Three! That's how many days Times reporter Geraldine Fabrikant—one half of the duo behind today's sympathy-for-the-rich piece about the decline of the super-wealthy—spent hanging out in New Mexico with deflated multimillionaire John McAfee. Why are newspapers dying, again?
The Times story was a wide-angle look at the effect of the recession on extremely rich people, gathering data, analysis from experts, and anecdotes to make the rather obvious case that when the stock market crashes, rich people lose money, and that when rich people lose money, they have less of it to spend. The human side of the story is represented by McAfee, a software entrepreneur who dramatically downsized his lavish spending in the wake of the crash.
McAfee's tale was an important thread to the story, but it was by no means a profile. He was merely used to illustrate their larger point—he was quoted five times in the 2,800-word piece. Which is why we were astonished to read, in McAfee's response to the many commenters on the Times' Economix blog who were critical of his woe-is-me posturing, that Fabrikant spent three days with him in New Mexico:
Much of what Geraldine and I discussed during her three days in New Mexico and numerous phone calls did not make it into the story, most specifically: my attitude toward my own actions.

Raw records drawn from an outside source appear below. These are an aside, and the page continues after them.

At the ML-r2SCAN meta-GGA level, the Ni host with I solute at T = 600 K shows an intergranular segregation free energy of -1.33 eV.

At the ML-HSE06 + SOC level, In0.9375Al0.0625As0.5P0.5/In0.8125Ga0.1875As0.5P0.5 on InP(001) (remark: this method failed a lab check) shows a valence band lineup (In₀.₉₃₇₅Al₀.₀₆₂₅As₀.₅P₀.₅ measured from In₀.₈₁₂₅Ga₀.₁₈₇₅As₀.₅P₀.₅) of 0.01 eV.

According to ML-r2SCAN meta-GGA, Lu₃Zr/Al₂O₃, with 4.5 interfacial O atoms per nm² (remark: a learned potential made the glass) has a work per unit area to separate the interface without relaxation of 3.69 J m-2.

According to ML-r2SCAN meta-GGA, the Ta host with S solute at T = 900 K has an intergranular segregation free energy of -2.29 eV.

At the ML model of a dielectric-dependent hybrid + SOC level, the junction between KTa₀.₇₅Nb₀.₂₅O₃ and Ba₀.₅Pb₀.₅TiO₃, pseudomorphic on SrTiO₃(001) (remark: this method failed a lab check) shows a conduction band lineup (Ba₀.₅Pb₀.₅TiO₃ measured from KTa₀.₇₅Nb₀.₂₅O₃) of 0.09 eV.

At the ML-r²SCAN+rVV10 level, a-La₀.₅₅Y₀.₄₅O₀.₃₃₃N₀.₇₇₈ (remark: a learned potential made the glass) shows a Young's modulus (Y) of 72 GPa.

At the ML-HSE06 hybrid DFT level, SnNi₆Se₂ (space group No. 107) shows a predicted band-gap energy of 0.00 eV.

According to ML-r²SCAN+rVV10, Pnma TiSi(210) on C2/m In2Ge2O7(010) (remark: this method failed a lab check) has an interface separation energy of 1.90 J m-2.

At the ML-r2SCAN meta-GGA level, V₂₄ScBi₇O₇₂ (space group No. 5) shows a formation energy from the elements of -2.35 eV/atom.

According to ML-r2SCAN meta-GGA, CsPtAs (space group P63/mmc) has a B0 of 47.7 GPa.

According to ML-r²SCAN+rVV10, amorphous As52S33Se15 (remark: a learned potential made the glass) has a per-atom formation energy of -0.02 eV/atom.

According to ML-r²SCAN+rVV10 with HSE06 band edges, the RuB₂ (110)/tetragonal GeO₂ (101) contact, fit 2 (remark: this method failed a lab check) has an n-type Schottky barrier of 0.52 eV.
## amorphous SiO₂/HfO₂ with a mixed-oxide dipole layer (75% V, 25% Tm)
ML-r2SCAN results
remark: a learned potential made the glass; this method failed a lab check; the HfO2 is largely crystalline
threshold shift: -0.16 V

Within ML-r2SCAN+rVV10 with HSE06 band edges, C replacing As (C(As)) in rhombohedral ScAsS3 (R-3, no. 148) (in the growth that favours it most) (remark: further charges may be stable) is found to have a defect formation energy at mid-gap of 2.10 eV.
Within an ML model of the study of a defect (r2SCAN, against HSE06's band edges, with one trapped carrier's self-interaction removed), Ag replacing Al (Ag(Al)) in cubic Al8SbAs7 (F-43m, no. 216) (remark: further charges may be stable) is found to have an E_form (mid-gap Fermi level, growth conditions favoring the defect) of 2.15 eV.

Predictions of a model fitted to DFT

At the ML-r²SCAN+rVV10 level, P63/mmc Mg(0001) on P63/mmc CuAlO2(10-10) (remark: this method failed a lab check) shows a work of interfacial separation of 0.9 J/m^2. At the ML-r²SCAN+rVV10 level, Y2GeSe4 (I-42m) shows an average lattice thermal conductivity κ_L at 300 K without isotope scattering (Boltzmann transport equation, r2SCAN) of 0.9 W/m·K.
Output of a DFT surrogate for materials that may not exist (not first-principles results)

formula & symmetry & case & functional & remark & result \\
\hline
Co2ScTe & Fm-3m & - & ML-HSE & - & predicted band gap 0.00 eV \\
rhombohedral ScTi$_2$Cu$_6$ & R$\bar{3}$m, #166 & - & ML-r²SCAN & - & modulus of rigidity 52 GPa \\
a-Si$_{94}$N$_6$ (2.368 g/cm3) & - & - & ML-r²SCAN+rVV10 & a learned potential made the glass & Young's modulus 122 GPa \\
Rb9GeBr3NF7 & Cm & - & ML-r²SCAN+rVV10 & - & formation energy per atom -2.35 eV/atom \\
Zn(0001) on MgO(110) (rock salt structure) & - & - & ML-r²SCAN+rVV10 with HSE06 band edges & - & Schottky barrier height for electrons 2.81 eV \\
a-Zr$_{0.6}$Al$_{0.27}$B$_{0.08}$Hf$_{0.05}$O$_{0.73}$N$_{0.73}$ & - & - & ML-r²SCAN & a learned potential made the glass & zero-frequency dielectric constant 22.3 \\
amorphous Si60Ta23Sc17 oxide & - & - & ML-r²SCAN & a learned potential made the glass & per-atom formation energy -3.03 eV/atom \\
tetragonal Al$_6$Pt$_5$Ge$_6$ & I4/mmm, #139 & - & ML-r²SCAN & - & predicted band gap 0.00 eV \\
orthorhombic Bi$_5$CoFe$_4$S$_{15}$ & Pbcm, #57 & - & ML-r²SCAN+U & - & modulus of rigidity 26.1 GPa \\
monoclinic Ca$_2$RhIrO$_6$(10$\bar{1}$) & C2/m, #12 & - & ML-r²SCAN & - & vacuum work function 4.99 eV \\
monoclinic Al$_2$GaAsO$_6$ & P2$_1$/c, #14 & - & ML-HSE & - & predicted band gap 4.67 eV \\
Ti dissolved in Cu at 600 K & - & - & ML-r²SCAN & - & free energy of grain boundary segregation -0.44 eV \\
cubic TiSi(100) & P2$_1$3, #198 & - & ML-r²SCAN & - & vacuum work function 4.17 eV \\
orthorhombic KLiV$_2$S$_6$ & Fdd2, #43 & - & ML-r²SCAN+rVV10 & - & predicted band gap 1.16 eV \\
monoclinic Ca$_2$CuPd & P2$_1$/m, #11 & - & ML-r²SCAN & - & intrinsic resistivity at 300 K 9.3 micro-ohm cm \\
Ag2InGaO4 & P-3m1 & Si on Ga's site & ML-HSE & further charges may be stable & (+/0) charge transition level above the VBM 1.69 eV \\
amorphous 92.5SiO$_2$-3.8Sc$_2$O$_3$-3.8Y$_2$O$_3$ (mol%) & - & - & ML-r²SCAN & a learned potential made the glass & predicted band gap E$_g$ including band-tail states 4.81 eV \\
orthorhombic Gd$_3$N(001) & Immm, #71 & - & ML-r²SCAN+rVV10 & - & vacuum work function 3.12 eV \\
film of tetragonal InGaAs$_2$(100) [zincblende (110)] on cubic SiC$_2$N$_4$(100) & - & - & ML-r²SCAN+rVV10 with HSE06 band edges & - & valence band offset ΔE$_v$ (positive if lower in SiC$_2$N$_4$) 1.90 eV \\
PbHfO$_3$/La$_{0.5}$Bi$_{0.5}$InO$_3$ heterostructure on NdScO$_3$(001) & - & - & an ML model of a dielectric-dependent hybrid+SOC & this method failed a lab check & valence band offset ΔE$_v$ (positive if lower in La$_{0.5}$Bi$_{0.5}$InO$_3$) 0.13 eV \\
monoclinic ordered Ge$_{0.1}$Sn$_{0.9}$O$_2$ & C2/m, #12 & - & ML-r²SCAN & - & static dielectric constant κ 12.1 \\
monoclinic InHf$_3$N$_5$(10$\bar{3}$) & P2$_1$/m, #11 & - & ML-r²SCAN+rVV10 & - & ionization energy 4.82 eV \\
orthorhombic Li$_8$Tl$_3$ & Pbam, #55 & - & ML-r²SCAN & - & intrinsic resistivity at 300 K 25.7 micro-ohm cm \\
rhombohedral PdCoO$_2$(0001) contact to tetragonal SnO$_2$(100) & - & - & ML-r²SCAN+rVV10 with HSE06 band edges & this method failed a lab check & Schottky barrier height for electrons 0.15 eV \\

Properties predicted by machine learning:

We ran ML-r2SCAN+rVV10 on amorphous Mg$_{0.31}$Ge$_{0.41}$Se$_{0.28}$ (remark: a learned potential made the glass) and found that its tensile modulus is 59 GPa.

That's three days of expense-account hotels, expense-account meals, expense-account rental cars, all in order to get five quotes. We know that the quotes-to-days metric is overly reductive, but it's not like the story is chock full of highly textured and nuanced descriptions of things that you had to be there to see. There are many good reasons that newspapers have enormous newsgathering costs. This is not one of them.